Sinawali Training for Open-Close

Opening and closing is a biomechanical motion used in the internal arts for giving power to movements and issuing power.

I taught a number of arm swinging exercises in SKD which works the opening and closing motion. Some of these drills are embedded in SKD Training Sequence No. 1.

Another way we can enhance the training of opening and closing is via the Sinawali exercise taught in iKali. Why I said iKali rather than FMA is because the thrust and slash motions are taught in a very specific manner in iKali.

As Tuhon Apolo pointed out in the online disussion below iKali is not “my” (as in “I”, that is “me”) Kali but indigenous Kali.

The phrase indigenous Kali is in reference to the flavor of how old masters of FMA would move. This flavor is largely missing in today’s FMA and Tuhon Apolo wants to keep this alive. If you go to this page you can see photos of famous FMA masters and their postures when applying their respective art.

In Chinese martial arts what distinguishes one Tai Chi style from another is not the name or the arrangement of the form but the flavor of the movements.

So when you look at Chen style you would never mistaken it for Yang style because of the low stances and spiral movements. On the other hand, Wu (Hao) style would differ from the other Tai Chi styles in the unique upright body structure, minimalist arm movements.

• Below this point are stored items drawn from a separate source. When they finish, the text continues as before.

Machine-learning estimates, not calculations

crystal	functional	remark	result
V2GaC (0001) (P6_3/mmc)/BaTiO3 (100) (Amm2) interface	ML-estimated r2SCAN+rVV10	this method failed a lab check: work of separation	work of separation (WoS) 3.09 J m⁻²
Ti6Ge5 (110) (Ibam)/TaN (10-10) (P-6m2) interface	ML-estimated r2SCAN+rVV10	-	work of separation (WoS) 2.44 J m⁻²
P6322 Ni3N(11-21) on Cmcm VB(001)	ML-estimated r2SCAN+rVV10	-	work of separation (WoS) 4.91 J m⁻²
ScNi2 (110) (Fd-3m)/LaCd (111) (Pm-3m) interface	ML-estimated r2SCAN+rVV10	-	work of separation (WoS) 2.83 J m⁻²
Ag2BaSnS4 (100) (I222)/BaMg2Bi2 (0001) (P-3m1) interface	ML-estimated r2SCAN+rVV10	-	work of separation (WoS) 0.59 J m⁻²
Pm-3n V3Ge(100) on P41212 Ti5Si4(001)	ML-estimated r2SCAN+rVV10	-	work of separation (WoS) 4.99 J m⁻²
TiSb2 (110) (I4/mcm)/LaCuOSe (101) (P4/nmm) interface	ML-estimated r2SCAN+rVV10	this method failed a lab check: work of separation	work of separation (WoS) 1.41 J m⁻²
Pnma Ir3Si4(100) on P63/m Si3N4(10-10)	ML-estimated r2SCAN+rVV10	this method failed a lab check: work of separation	work of separation (WoS) 2.76 J m⁻²
ZrTe3 (10-1) (P2_1/m)/Ga2AsP (100) (P-4m2) [zincblende (110)] interface	ML-estimated r2SCAN+rVV10	this method failed a lab check: work of separation	work of separation (WoS) 0.81 J m⁻²
NbIr (110) (P4/mmm)/Hf5Si3 (0001) (P6_3/mcm) interface	ML-estimated r2SCAN+rVV10	-	work of separation (WoS) 4.54 J m⁻²
NbAs (103) (I4_1md)/V3Sb (100) (Pm-3n) interface	ML-estimated r2SCAN+rVV10	-	work of separation (WoS) 2.97 J m⁻²
TiAl3 (112) (I4/mmm)/Fe2O3 (01-12) (R-3c) interface	ML-estimated r2SCAN+rVV10	this method failed a lab check: work of separation	work of separation (WoS) 2.33 J m⁻²
HoMg (100) (Pm-3m)/ScAlN2 (010) (Pmc2_1) [wurtzite (10-10)] interface	ML-estimated r2SCAN+rVV10	this method failed a lab check: work of separation	work of separation (WoS) 2.4 J m⁻²
W (110) (Im-3m)/RbHoSe2 (0001) (R-3m) interface	ML-estimated r2SCAN+rVV10	this method failed a lab check: work of separation	work of separation (WoS) 0.33 J m⁻²
film of Li (110) on O-terminated PtCoO2 (01−11) (delafossite type)	ML-estimated r2SCAN+rVV10	this method has passed no lab check, and failed one on pairs that react	interfacial cleavage energy 3.47 J m⁻²
MgB2 (10-11) (P6/mmm)/MgTiO3 (0001) (R-3) interface	ML-estimated r2SCAN+rVV10	this method failed a lab check: work of separation	work of separation (WoS) 1.16 J m⁻²
PbS (111) (Fm-3m)/WS2 (0001) (P6_3/mmc) interface	ML-estimated r2SCAN+rVV10	-	work of separation (WoS) 0.25 J m⁻²
SrPd5 (10-10) (P6/mmm)/MnF2 (110) (P4_2/mnm) interface	ML-estimated r2SCAN+rVV10	this method failed a lab check: work of separation	work of separation (WoS) 1.13 J m⁻²
Ti2AlN (10-10) (P6_3/mmc)/W (100) (Im-3m) interface	ML-estimated r2SCAN+rVV10	-	work of separation (WoS) 2.75 J m⁻²
MoB2 (10-11) (R-3m)/LaS (100) (Fm-3m) interface	ML-estimated r2SCAN+rVV10	-	work of separation (WoS) 2.38 J m⁻²
TbHg (100) (Pm-3m)/Cu (111) (Fm-3m) interface	ML-estimated r2SCAN+rVV10	-	work of separation (WoS) 2.79 J m⁻²
RuO2 (100) (P4_2/mnm)/Te2O5 (100) (P2_1) interface	ML-estimated r2SCAN+rVV10	this method failed a lab check: work of separation	work of separation (WoS) 1.84 J m⁻²
film of K (110) on C-terminated WC (0001) (tungsten carbide type)	ML-estimated r2SCAN+rVV10	this method has passed no lab check, and failed one on pairs that react	interfacial cleavage energy 1.64 J m⁻²
CaF2 (111) (Fm-3m)/ScAlN2 (010) (Pmc2_1) [wurtzite (10-10)] interface	ML-estimated r2SCAN+rVV10	-	work of separation (WoS) 1.11 J m⁻²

Why the differences exist is due to how the techniques are applied and the power generation method. At times, the environment in which the art is used also plays a part.

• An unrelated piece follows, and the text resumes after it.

These calculated values have been blurred a little, so none is exact

When the vacancy-Be pair (V_O–Be_Ga) in beta-Ga2O3 in C2/m is calculated with approximate HSE06, the pairing energy (n-type limit, EF = Ec, isolated defects minus complex) is 0.31 eV.
When the O-N pair (O_P–N_P) in zinc-blende GaP is calculated with approximate HSE06, the acceptor ionization energy (0/-) is 1.46 eV.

iKali is configured to train us to acquire this unique flavor of moving. The Sinawali exercise is one way of learning to do this.

The basic Sinawali exercise which is performed with all high strikes can work the body to learn how to move with correct biomechanics in place.

From my practice I conclude that :-

a) 1st movement is both sides of the body open and then close, and vice versa

b) 2nd movement is one side close, one side open

c) 3rd movement is like the 1st movement in opening and closing both sides

When you add in the indigenous body structure flavor you can feel the body opening and closing even better.

I don’t like to try to turn Kali into a Tai Chi-like exercise. I prefer to do it as I learned it. The reason is because currently many in the Wing Chun community are adding Tai Chi to their styles but refusing to acknowledge it, instead trying to give all sorts of excuses of how their style is internal. Anyone who has seen the photos of Wing Chun practitioners in the 60s and 70s would no doubt notice a disparity in the flavor of the postures then and now.

Training Kali as is puts you outside the box and presents you with a different perspective of how a biomechanical motion can be learned. In solving the question of how to do Sinawali fast, with power, efficiency, timing, flow, etc you will go through a learning curve.

Some of the things you learn here are similar to what other styles regardless of nationality would also do. In Tai Chi we can find opening and closing in Yang style but its is not easy to learn.

Wu (Hao) style would be a better choice for learning how to do opening and closing but you have to minimize and delete a lot of unnecessary outer movements in order to isolate the opening and closing motion, feel it better and then be able to refine it. It can be quite a tall order for beginners. An alternative is to explore how to learn this useful mechanic via Sinawali. It may be easier or it may not be. I suspect it will probably be easier.